▶ _ABOUT THIS EXERCISE_: Only the number is needed: how many lines of the entries below contain the word "maximum".

▶ _RECORD EXCERPTS_:

☆ ☆ ☆ ☆

Mo1 S2 Se6 Ti2 W1 [Pmm2], (010) in-plane biaxial strain of +1% by r²SCAN+D3(BJ) (remark: without LO-TO splitting) → highest-frequency Γ mode without LO–TO splitting 384 1/cm
Al2 In1 N5 Sc2 [R-3m], (0001) in-plane biaxial strain of -1.2% by r²SCAN (remark: without LO-TO splitting) → highest-frequency Γ mode without LO–TO splitting 751 1/cm
Co5 Nb1 [F-43m], at a pressure of 6 GPa by HSE06 (remark: doubtful: the run may have ended in a false, metastable or unconverged electronic or spin state; without LO-TO splitting) → highest-frequency Γ mode without LO–TO splitting 463 1/cm
O1 V2 [P-3m1] by r²SCAN (remark: without LO-TO splitting) → highest-frequency Γ mode without LO–TO splitting 499 1/cm
Ag1 Cu5 [P4/mmm] by EAM (force field) (remark: without LO-TO splitting) → highest-frequency Γ mode without LO–TO splitting 253 1/cm
Pb1 S4 Te1 Zn4 [R3m], lattice parameters set to CdZn4S4Te values by r²SCAN (remark: without LO-TO splitting) → highest-frequency Γ mode without LO–TO splitting 371 1/cm
ZnCd5S4Se2 [Cm] by r²SCAN (remark: without LO-TO splitting) → highest-frequency Γ mode without LO–TO splitting 295 1/cm
Ga3 P1 Sb2 [I-4m2], at a pressure of 0.5 GPa by r²SCAN (remark: without LO-TO splitting) → highest-frequency Γ mode without LO–TO splitting 326 1/cm
In2Al2PAs3 [R3m], +1.12% shear strain between [1-100] and [11-20] by PBEsol (remark: without LO-TO splitting) → highest-frequency Γ mode without LO–TO splitting 365 1/cm
Cu1 Ru1 Zr4 [Cmmm], (100) in-plane biaxial strain of -1% by PBEsol (remark: without LO-TO splitting) → highest-frequency Γ mode without LO–TO splitting 233 1/cm
Mg2HfPt3 [P4/mmm] by HSE06 (remark: without LO-TO splitting) → highest-frequency Γ mode without LO–TO splitting 360 1/cm
BaAg2InSn [I-4m2] by PET-MAD-S 1.6 (machine-learned potential) (remark: without LO-TO splitting) → highest-frequency Γ mode without LO–TO splitting 133 1/cm
chalcopyrite zinc germanium diarsenide [I-42d] by PET-OMAD-S+D3(BJ) (machine-learned potential) (remark: without LO-TO splitting) → highest-frequency Γ mode without LO–TO splitting 277 1/cm [measured: highest zone-centre phonon = 276 cm⁻¹ (room-temperature micro-Raman)]
NbO (niobium(II) oxide) [Pm-3m], under uniaxial strain of -0.5% in the [111] direction by N12 (remark: without LO-TO splitting) → highest-frequency Γ mode without LO–TO splitting 554 1/cm
As1 Ga3 In1 N1 P2 [Pmm2], (001) in-plane biaxial strain of +3%, no out-of-plane cell relaxation by r²SCAN (remark: without LO-TO splitting) → highest-frequency Γ mode without LO–TO splitting 523 1/cm
Hf1 N1 Zr2 [C2], under uniaxial strain of +1% in the [100] direction by MACE-MPA-0 (machine-learned potential) (remark: without LO-TO splitting) → highest-frequency Γ mode without LO–TO splitting 469 1/cm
formula	space group	method	specific isochoric heat capacity cv at T = 298 K [J/g·K]
Zr3Ni4Bi2Sb2	I-42m	DFT-r2SCAN	0.221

DFT results

Cd5Se4S in P3m1
functional: perturbation theory (r2SCAN)
clamped-ion permittivity ε∞ used for AMSET transport calculations: 6.2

Simulation summary

According to GGA-PBE, aluminum on the zinc site (site 4 of 4) in MgCuZn₄O₆ in P3m1 (doped with 8.33% aluminum) has a net spin magnetization integrated over the cell of 1.948 μB and a largest single-site spin moment (m_max) of 0.449 μB. According to HSE, zinc-blende indium mononitride(110) surface (d_slab = 7.1 Å) has an ionization potential (IP) of 5.91 eV. According to HSE, a two-dimensional structure of BiInSe₂Te in R3m (layer count 3) (remark: doubtful) has a CBM depth below vacuum of 4.97 eV. At the HSEsol level, a neutral magnesium vacancy defect (site 2 of 4) in Mg₄SnGeSi₂N₈ in P1 (supercell of 32 atoms) shows a calculated max. energy gap near EF of 2.406 eV, a calculated E_gap (HOMO-LUMO) of 0.254 eV, a net spin magnetization integrated over the cell of 2 μB and a largest single-site spin moment (m_max) of 0.463 μB.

Compound; Symmetry; System; Method; Ideal shear stress τ_max [GPa]; Critical shear strain γ_c at peak stress [%]
intermetallic HoFeCo; Imma; plane: (0 1 1), along: 1 0 0; DFT-r2SCAN; 13.6; 55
| Compound | Symmetry | System | Theory | Remark | Result | lab value |
|---|---|---|---|---|---|---|
| WSeTe | - | two-dimensional structure | HSE06 hybrid DFT | doubtful | IP 4.9 eV | - |
| Ag$_2$TaNbO$_6$ | R-3 | - | PW91 | doubtful: it includes the strain energy of another functional's geometry | heat of formation -2.0 eV atom⁻¹ | - |
| Ga$_2$NP | R3m | under 9 GPa pressure | DFT (PBE) | - | mean density of states in a window of roughly ±0.2 eV centred on E$_F$ 0.072 states/eV per atom | - |
| Ge2Bi2Te5 | R3m | +2.25% biaxial strain in the (0001) plane, other dimensions held | rev-vdW-DF2 | - | average nearest-neighbor distance ⟨d$_{NN}$⟩ 3.008 Å; shortest bond length from Ge to its first coordination sphere 2.870 Å; maximum first-shell bond length around germanium 2.878 Å | - |
| Ca$_3$Mn$_4$BiO$_{12}$ | Pm | - | r2SCAN meta-GGA | - | magnetic moment 0.7 μB per atom | - |
| Tl2SnCl6 | Fm-3m | -2.4% biaxial strain in the (001) plane | DFT (PBEsol) | - | calculated electronic band gap 2.1 eV | - |
| SrMg$_2$ | I4/mmm | - | PET-OMAD-S (machine-learned potential) | - | heat of formation 0.0 eV atom⁻¹ | SrMg2 (Laves phase, P63/mmc): formation enthalpy = -21.3 kJ/mol |
| NbTi$_3$C$_4$ | Pmmm | (001) in-plane biaxial strain of +2.4% | DFT (PBEsol) | - | average volume per atom 11 A^3/atom | - |
| Ga4Al2P3Sb3 | P-4m2 | -1.2% uniaxial strain along [110] | GLLB-SC | - | calculated electronic band gap 0.7 eV | - |
| Zr$_2$Ag | I4/mmm | - | LAK | - | mean density of states in a window of roughly ±0.2 eV centred on E$_F$ 0.519 states/eV per atom; average Fermi velocity 4.501 10⁵ m/s | - |
| Fe$_2$Ni | I4/mmm | - | DFT-LDA | - | magnetic moment 1.9 μB per atom | - |
| orthorhombic tridymite (SiO$_2$) | C222$_1$ | (001) in-plane biaxial strain of -2% | DFT (PBE) | - | maximum first-shell bond length around silicon 1.626 Å; ε$_⊥$ (normal to the (001) plane) 0.060 % | - |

PET-OMat-S+D3(BJ) (machine-learned potential) predicts that Be4IBr6Cl [#6] (1 + 1 superlattice) has a K0 of 10 GPa.
PET-OMat-S (machine-learned potential) gives WMoN2 [#156] (2 + 2 superlattice) a K0 of 368 GPa.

{"compound": "Si3Sn", "space_group": "P3m1, trigonal", "system": "in the GeSi3 lattice", "method": "MACE-MPA-0 (machine-learned potential)", "bulk modulus K [GPa]": 122}
{"compound": "NbTa", "space_group": "Pm-3m, cubic", "method": "MACE-MPA-0 (machine-learned potential)", "bulk modulus K [GPa]": 174}
{"compound": "NNb", "space_group": "I41md, tetragonal", "method": "MACE-MPA-0+D3(BJ) (machine-learned potential)", "bulk modulus K [GPa]": 399, "measured": "NNb (hexagonal epsilon-NNb, P63/mmc): bulk modulus 373.3 GPa (ceramic, 300 K, ultrasonic interferometry)"}
{"compound": "Ta", "space_group": "Im-3m, cubic", "method": "DFT-PBEsol", "bulk modulus K [GPa]": 209, "measured": "bulk modulus 192 GPa (bcc, single crystal, 300 K, adiabatic)"}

☆ ☆ ☆ ☆

▶ _FINISHED EXERCISE_: 2